Activity:
Lines from the line with "zinc beryllium sulfide" to the line with "intermetallic GdMg<sub>2</sub> (space" in the entries below, and only those, must be output exactly, with both ends included.

----------------------------------------

First-principles data

With PW91, we obtain for La2NiS4 (100) [I4/mmm] (film 11.7 angstroms in thickness) a DOS within ~0.2 eV of E_F of 0.581 states/eV per atom, a spin polarization ratio near the Fermi energy of -46.36 % and a largest local spin magnetic moment μ_spin of 0.808 Bohr magnetons. Calculations on AlB2-type zirconium diboride (11-20) (film 4.7 angstroms in thickness) with DFT-LDA yield a DOS within ~0.2 eV of E_F of 0.389 states/eV per atom. Calculations on α-Sr2VO4 [I4/mmm] with GGA-PBEsol yield a DOS within ~0.2 eV of E_F of 0.321 states/eV per atom, a spin polarization ratio near the Fermi energy of 81.89 % and a largest local spin magnetic moment μ_spin of 0.740 Bohr magnetons. Calculations on the (11-20) surface of Si2CGe [P3m1] (8.5 Å film) with WC (remark: doubtful) yield a DOS within ~0.2 eV of E_F of 0.161 states/eV per atom. Calculations on Fe2PtPd (110) [Pmmm] (film 4.3 angstroms in thickness) with GGA-PBEsol yield a DOS within ~0.2 eV of E_F of 0.893 states/eV per atom and a spin polarization ratio near the Fermi energy of -64.57 %. Calculations on MoPt2 [Immm] with optB88-vdW yield a DOS within ~0.2 eV of E_F of 0.597 states/eV per atom and a mean Fermi velocity ⟨v_F⟩ of 5.495 10⁵ m/s. With GGA-PBEsol, we obtain for alpha-iron (110) (film 17.7 angstroms in thickness) a DOS within ~0.2 eV of E_F of 1.030 states/eV per atom, a spin polarization ratio near the Fermi energy of 30.65 % and a largest local spin magnetic moment μ_spin of 2.442 Bohr magnetons. Calculations on the (10-10) surface of HfZr2N3 [P-3m1] (5.5 Å film) with vdW-DF-C09 yield a DOS within ~0.2 eV of E_F of 0.507 states/eV per atom. With PW91, we obtain for a thin (010)-oriented layer of PtZnGa8 (thickness t ≈ 12 Å (ordered-cell indices), Al substitution at the outermost Ga sites) a DOS within ~0.2 eV of E_F of 0.392 states/eV per atom. Calculations on AuIn2Sn2 (001) [C2/m] (film 6.4 angstroms in thickness) with GGA-PBE yield a DOS within ~0.2 eV of E_F of 0.443 states/eV per atom. Calculations on ZrTiGe2Si2 [F222] with GGA-PBEsol yield a DOS within ~0.2 eV of E_F of 0.351 states/eV per atom. Calculations on CoAgCu3 (010) [Imm2] (film 7.3 angstroms in thickness) with GGA-PBE (remark: doubtful) yield a DOS within ~0.2 eV of E_F of 0.936 states/eV per atom. With GGA-PBE, we obtain for NiCu3 (110) [Pmmm] (film 8.3 angstroms in thickness) (remark: doubtful) a DOS within ~0.2 eV of E_F of 0.615 states/eV per atom. With GGA-PBEsol, we obtain for the (10-10) surface of NaHg2 [P6/mmm] (13.4 Å film) a DOS within ~0.2 eV of E_F of 0.386 states/eV per atom. With GGA-PBEsol, we obtain for TiNiGe2 (100) [Pmn21] (film 9.7 angstroms in thickness) a DOS within ~0.2 eV of E_F of 0.554 states/eV per atom. Calculations on ordered W0.5Mo0.5 [Imma] with GGA-PBEsol yield a DOS within ~0.2 eV of E_F of 0.526 states/eV per atom. Calculations on the (100) surface of TiW2 [Fmmm] (6.3 Å film) with GGA-PBE yield a DOS within ~0.2 eV of E_F of 1.316 states/eV per atom. With GGA-PBE, we obtain for the (10-11) surface of Ni3S2 [R32] (4.1 Å film) a DOS within ~0.2 eV of E_F of 0.750 states/eV per atom. With WC, we obtain for C54 titanium disilicide (100) [Fddd] (film 4.8 angstroms in thickness) a DOS within ~0.2 eV of E_F of 0.619 states/eV per atom. Calculations on Hf2TiCN2 (010) [Imm2] (film 6.8 angstroms in thickness) with DFT-LDA yield a DOS within ~0.2 eV of E_F of 0.276 states/eV per atom. Calculations on Ru2Pt (110) [C2/m] (film 5.2 angstroms in thickness) with GGA-PBEsol yield a DOS within ~0.2 eV of E_F of 1.366 states/eV per atom. With GGA-PBEsol, we obtain for rock-salt hafnium nitride (001) [Fm-3m] (film 20.4 angstroms in thickness) a DOS within ~0.2 eV of E_F of 0.322 states/eV per atom. With GGA-PBEsol, we obtain for ordered Ta0.5Nb0.5C (110) [P4/mmm] (film 6.7 angstroms in thickness) a DOS within ~0.2 eV of E_F of 0.395 states/eV per atom. Calculations on CuAl3 [C2/m] with GGA-PBEsol yield a DOS within ~0.2 eV of E_F of 0.348 states/eV per atom and a mean Fermi velocity ⟨v_F⟩ of 11.03 10⁵ m/s. With DFT-LDA, we obtain for the (11-20) surface of TaPbSe2 [P-6m2] (7.0 Å film) (remark: doubtful) a DOS within ~0.2 eV of E_F of 0.401 states/eV per atom. With r²SCAN+rVV10, we obtain for LaRhGe3 [I4mm] a DOS within ~0.2 eV of E_F of 0.311 states/eV per atom. Calculations on a thin (001)-oriented layer of hafnium carbide (~12 Å thick, outermost Hf replaced by Nb) with GGA-PBE yield a DOS within ~0.2 eV of E_F of 0.177 states/eV per atom. Calculations on a (110) film of RuIrSi2 (about 15 Å thick, with Pd for the outermost Ru) with rev-vdW-DF2 yield a DOS within ~0.2 eV of E_F of 0.554 states/eV per atom. Calculations on NbW2 (001) [I4/mmm] (film 4.8 angstroms in thickness) with GGA-PBE yield a DOS within ~0.2 eV of E_F of 2.038 states/eV per atom. Calculations on the (11-20) surface of In2NSb [R3m] (5.8 Å film) with GGA-PBE yield a DOS within ~0.2 eV of E_F of 0.222 states/eV per atom. Calculations on orthorhombic nickel germanide with GGA-PBEsol yield a DOS within ~0.2 eV of E_F of 0.272 states/eV per atom. Calculations on IrNiSi2 (100) [Pmn21] (film 3.5 angstroms in thickness) with DFT-LDA yield a DOS within ~0.2 eV of E_F of 0.708 states/eV per atom.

Computed values

LiZr2Te3 (space group P63/mmc) by r2SCAN+rVV10 → E<sub>f</sub> -1.1 eV atom⁻¹
zinc beryllium sulfide ZnBeS<sub>2</sub> (space group Pmc2<sub>1</sub>, no. 26) by r2SCAN meta-GGA → ε(0) 8
strontium manganese niobium oxide Sr<sub>2</sub>MnNbO<sub>6</sub> (space group I4/m, no. 87) by r2SCAN meta-GGA → E<sub>f</sub> -3.0 eV atom⁻¹
calcium iron oxide CaFeO<sub>3</sub> (space group Imma, no. 74) by r2SCAN meta-GGA (remark: the magnetic order is undecided) → magnetic moment 0.8 μB per atom
NV⁻ in 3C-SiC with side Ge+Ge+Ge at (+0.3, +0.3, +2)% strain by VASP (PBE, k-mesh) → no-phonon line energy 1.031 eV
Ni3As (space group Pm-3m) by DFT (PBE) → atomic volume 12 Å^3/atom
(Ba, P) pair in the GaN host by VASP (PBE+U) → E<sub>t</sub> − E<sub>v</sub> 1.530 eV, temperature of the DLTS peak maximum 905 K, energy of the luminescence band 1.37 eV, electron capture coefficient (radiative) 0.0980 10⁻¹³ cm³/s
intermetallic GdMg<sub>2</sub> (space group P6<sub>3</sub>/mmc, no. 194) by r2SCAN meta-GGA → magnetic moment 2.9 μB per atom
ThOTe (space group P4/nmm, no. 129) by DFT-LDA → atomic volume 21 Å^3/atom; vs experiment: volume 21.47 Å³/atom (diffraction)
⅔ CH3 + ⅓ SH on Ge(111) at +1.2% strain by our DFT code (LDA) (remark: counted from the hydrogen-terminated face) → surface stress change Δτ -0.0807 N/m
4H-SiC sample with 10^18 aluminum impurity atoms per cubic centimeter, grown at an anion share of 1 and a temperature of 2200 °C by VASP (PBEsol) → log10 of the p-type carrier density in 1/cm³ 17.45, acceptor transition level relative to the VBM 0.160 eV, log10 of the solubility limit in cm⁻³ 20.70, supersaturation Δμ -1.83 eV
Ru: the Ru(0001) surface with 1 O, 2 Ru and 1 H added, structure d25cec by our DFT code (PBEsol) → energy difference ΔE with respect to the starting configuration 0.60 eV
Al<sub>45</sub>In<sub>3</sub>N<sub>48</sub> doped with carbon and strained to +1% by VASP (PBEsol, Makov-Payne) → depth of E(+/−) 0.815 eV, correlation energy (U) 0.805 eV
Ge-containing Si(001) at +4% strain in equilibrium with a reservoir of Sb at Δμ = −0.03 eV by our DFT code (LDA) → γ 0.445 J/m², surface stress (mean) 0.444 N/m, absolute chemical potential offset from the nearest phase boundary 0.87 eV, E<sub>seg</sub> -0.0581 eV
rubidium yttrium sulfide RbYS<sub>2</sub> (space group P-3m1, no. 164), (10-12) slab by r2SCAN+rVV10 → ionisation energy 4.5 eV
intermetallic KBaSrIr (space group P3m1, no. 156) by r2SCAN meta-GGA → atomic volume 48 Å^3/atom
Al2O3: α-Al2O3 with 1 C and 2 Ga added, and 1 Al and 1 O removed, in charge state −1, structure a600db by our DFT code (PBEsol) → energy difference ΔE with respect to the starting configuration -0.67 eV
Ni2NbAl (space group Fm-3m) by r2SCAN meta-GGA → atomic volume 13 Å^3/atom
CdGeI (space group P-3m1, no. 164) by r2SCAN+D4 → magnetic moment 0.0 μB per atom
sodium tantalum oxide NaTaO<sub>3</sub> (space group R-3, no. 148) by HSE06 hybrid DFT → computed minimum direct energy gap 6.39 eV; vs experiment: NaTaO3 (perovskite, Pnma): band gap 4.0 eV (approximate)
HfO2: monoclinic HfO2 with 1 C, 1 F and 3 H added, and 1 O removed, structure fc10a5 by our DFT code (PBEsol) → energy difference ΔE with respect to the starting configuration -3.89 eV
GeH2Me(OMe), 250 °C by B3LYP-D3(BJ) → E<sub>TS</sub> on oxide 0.62 eV, energy of reaction on the oxide -0.23 eV
cancrinite-type SiO<sub>2</sub> at 4 bar and 385 K by PBE-D3(BJ) → energy ΔE above the quartz-type phase 10.4 kJ/mol per T
V<sub>3</sub>B<sub>5</sub>As (space group P-3m1, no. 164) by r2SCAN meta-GGA → E<sub>f</sub> -0.7 eV atom⁻¹
fluorite-type NiSi<sub>2</sub> by r2SCAN meta-GGA → computed electronic band gap 0.0 eV
hole in MgO under strains of −2% and −2% by our DFT code (PBEsol+U) → energy gain upon self-trapping 0.0757 eV, polaron hopping barrier 0.321 eV, optical trap energy 1.63 eV
Cs8Sb2O9 (space group P-1) by r2SCAN meta-GGA → energy above the lowest-energy combination of other phases 13 meV atom⁻¹
rubidium protactinium oxide RbPaO<sub>3</sub> (space group R-3, no. 148) by HSE06 hybrid DFT → computed minimum direct energy gap 5.53 eV
copper gold scandium oxide Cu<sub>4</sub>AuSc<sub>5</sub>O<sub>10</sub> (space group P-1, no. 2) by HSE06 hybrid DFT → magnetic moment 0.0 μB per atom
rubidium lithium thallium chloride Rb<sub>2</sub>LiTlCl<sub>6</sub> (space group Fm-3m, no. 225) by r2SCAN+rVV10 → atomic volume 26 Å^3/atom
cubic double perovskite Sr<sub>2</sub>AlNbO<sub>6</sub>, neutral O vacancy by DFT (PBEsol) → change in total cell magnetization due to one vacancy 0.00 μB
beryllium gallium aluminum telluride BeGaAlTe<sub>4</sub> (space group I-4, no. 82) by HSE06 hybrid DFT → computed minimum direct energy gap 2.35 eV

Compound & Symmetry & Case & Functional & Remark & Result \\
\hline
La$_{5}$Si$_{3}$O & Fmmm & - & MS0 & - & density of states within about 0.4 eV of the Fermi level 0.779 states/eV per atom \\
MgLaNiAl & Cmc2$_{1}$ & (110) facet, t$_{film}$ = 7.9 Å & hybrid DFT (HSE06) & doubtful: it includes the strain energy of another functional's geometry & surface energy 1.29 J/m² \\
BaRuPtO6 & P312 & neutral O vacancy, 27-atom cell, from the pure elements & DFT (PBEsol) & doubtful & formation energy 2.23 eV \\
Ru8SiGe3 & Pm & - & PET-OMat-S (machine-learned potential) & - & transverse speed of sound in a polycrystal 2.946 km/s; elastic Debye temperature 409.5 K \\
Ti$_{4}$GaGe$_{7}$ & C2 & aluminum atom occupying a germanium lattice site (site 1 of 5), 1 in every 28 substituted & r2SCAN+rVV10+SOC & - & density of states within about 0.4 eV of the Fermi level 0.292 states/eV per atom \\
Ba$_{6}$ScAl$_{3}$O$_{12}$ & Amm2 & - & DFT (PBEsol) & doubtful: the cell and its end members may not have kept one structure & energy of mixing from Ba3Al2O6 and Ba3Sc2O6 in the I4/mmm structure -1.196 meV/atom \\
ordered Hf$_{0.5}$Ti$_{0.5}$Te$_{2}$ & P-3m1 & iodine atom occupying a tellurium lattice site (site 2 of 4), 1 in every 24 substituted & HSE06+D3(BJ) & doubtful: it includes the strain energy of another functional's geometry & substitution energy -0.22 eV \\
TiPdAu$_{2}$ & Pmmn & (100) facet, t$_{film}$ = 9.4 Å & rev-vdW-DF2 & - & work function 5.10 eV \\
Mg$_{6}$STe$_{3}$Se$_{2}$ & C2/m & - & GLLB-SC & doubtful & electron effective mass 0.31 electron masses \\
pyrite-type SiN$_{2}$ & - & boron atom occupying a nitrogen lattice site, 1 in every 16 substituted & hybrid DFT (HSE06) & - & lattice constant a 4.460 Å; mean distance from the doped site to its nearest neighbour 1.423 Å; change in volume per atom 2.778 % \\
Be$_{17}$Ta$_{2}$ & R-3m & neutral vacancy on the beryllium sublattice (12-fold site), Ta-rich case, periodic cell with 38 atoms & DFT (r2SCAN) & - & formation energy 1.62 eV \\
ZrIrSn & P-62c & gold atom occupying an iridium lattice site (10-fold site), 1 in every 12 substituted & SCAN+rVV10 & doubtful: it includes the strain energy of another functional's geometry & substitution energy 0.29 eV \\
In$_{6}$Al$_{2}$P$_{7}$Sb & R3m & tin atom occupying an indium lattice site (site 2 of 6), 1 in every 18 substituted & SevenNet-0+D3(BJ) (machine-learned potential) & - & substitution energy 0.21 eV \\
LiAlS$_{2}$ & I-42d & - & AM05 & - & volume 19.9 Å³ per atom \\
TaMo$_{2}$CrN$_{2}$ & P4mm & oxygen atom occupying a nitrogen lattice site (next to 4 Cr, 1 Mo and 1 Ta), 1 in every 8 substituted & DFT (r2SCAN) & - & substitution energy -1.72 eV \\
Nb$_{2}$Pt & I4/mcm & (101) facet, t$_{film}$ = 6.0 Å & r2SCAN+D3(BJ)-ATM+SOC & - & work function 4.34 eV \\
Zn$_{2}$Si$_{2}$P$_{3}$As & C2 & germanium atom occupying an arsenic lattice site, 1 in every 4 substituted & DFT (r2SCAN) & - & net spin moment of the cell 0.996 μB; largest spin moment on one atom 0.248 μB \\
Ta2InSe2S2 & Imm2 & (100) surface, 6.8 Å film & PET-OMAD-S (machine-learned potential) & - & surface energy 0.99 J/m² \\
Ca$_{2}$IrO$_{4}$ & Cmmm & - & hybrid DFT (HSE06) & doubtful: it includes the strain energy of another functional's geometry & formation energy -2.05 eV per atom \\
LaScAgGa & F-43m & - & DFT (r2SCAN) & - & formation energy -0.42 eV per atom \\
La$_{2}$CrAl$_{3}$ & P6$_{3}$/mmc & manganese atom occupying a chromium lattice site, 1 in every 6 substituted & DFT (r2SCAN) & - & lattice constant a 5.849 Å; lattice constant c 9.123 Å; mean distance from the doped site to its 6 nearest neighbours 2.811 Å; change in volume per atom -0.033 % \\
MgZn$_{7}$S$_{4}$Se$_{4}$ & P1 & copper atom occupying a zinc lattice site (site 2 of 7), 1 in every 14 substituted & DFT (r2SCAN) & doubtful & net spin moment of the cell 0.308 μB; largest spin moment on one atom 0.114 μB \\
ScAgSe$_{2}$ & P2$_{1}$2$_{1}$2$_{1}$ & (100) facet, t$_{film}$ = 7.9 Å & MACE-MPA-0+D3(BJ) (machine-learned potential) & - & surface energy 0.66 J/m² \\
Rb4Al3In3 & Imm2 & - & DFT (PBEsol) & - & formation energy -0.01 eV per atom \\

----------------------------------------

Exercise solution:
zinc beryllium sulfide ZnBeS<sub>2</sub> (space group Pmc2<sub>1</sub>, no. 26) by r2SCAN meta-GGA → ε(0) 8
strontium manganese niobium oxide Sr<sub>2</sub>MnNbO<sub>6</sub> (space group I4/m, no. 87) by r2SCAN meta-GGA → E<sub>f</sub> -3.0 eV atom⁻¹
calcium iron oxide CaFeO<sub>3</sub> (space group Imma, no. 74) by r2SCAN meta-GGA (remark: the magnetic order is undecided) → magnetic moment 0.8 μB per atom
NV⁻ in 3C-SiC with side Ge+Ge+Ge at (+0.3, +0.3, +2)% strain by VASP (PBE, k-mesh) → no-phonon line energy 1.031 eV
Ni3As (space group Pm-3m) by DFT (PBE) → atomic volume 12 Å^3/atom
(Ba, P) pair in the GaN host by VASP (PBE+U) → E<sub>t</sub> − E<sub>v</sub> 1.530 eV, temperature of the DLTS peak maximum 905 K, energy of the luminescence band 1.37 eV, electron capture coefficient (radiative) 0.0980 10⁻¹³ cm³/s
intermetallic GdMg<sub>2</sub> (space group P6<sub>3</sub>/mmc, no. 194) by r2SCAN meta-GGA → magnetic moment 2.9 μB per atom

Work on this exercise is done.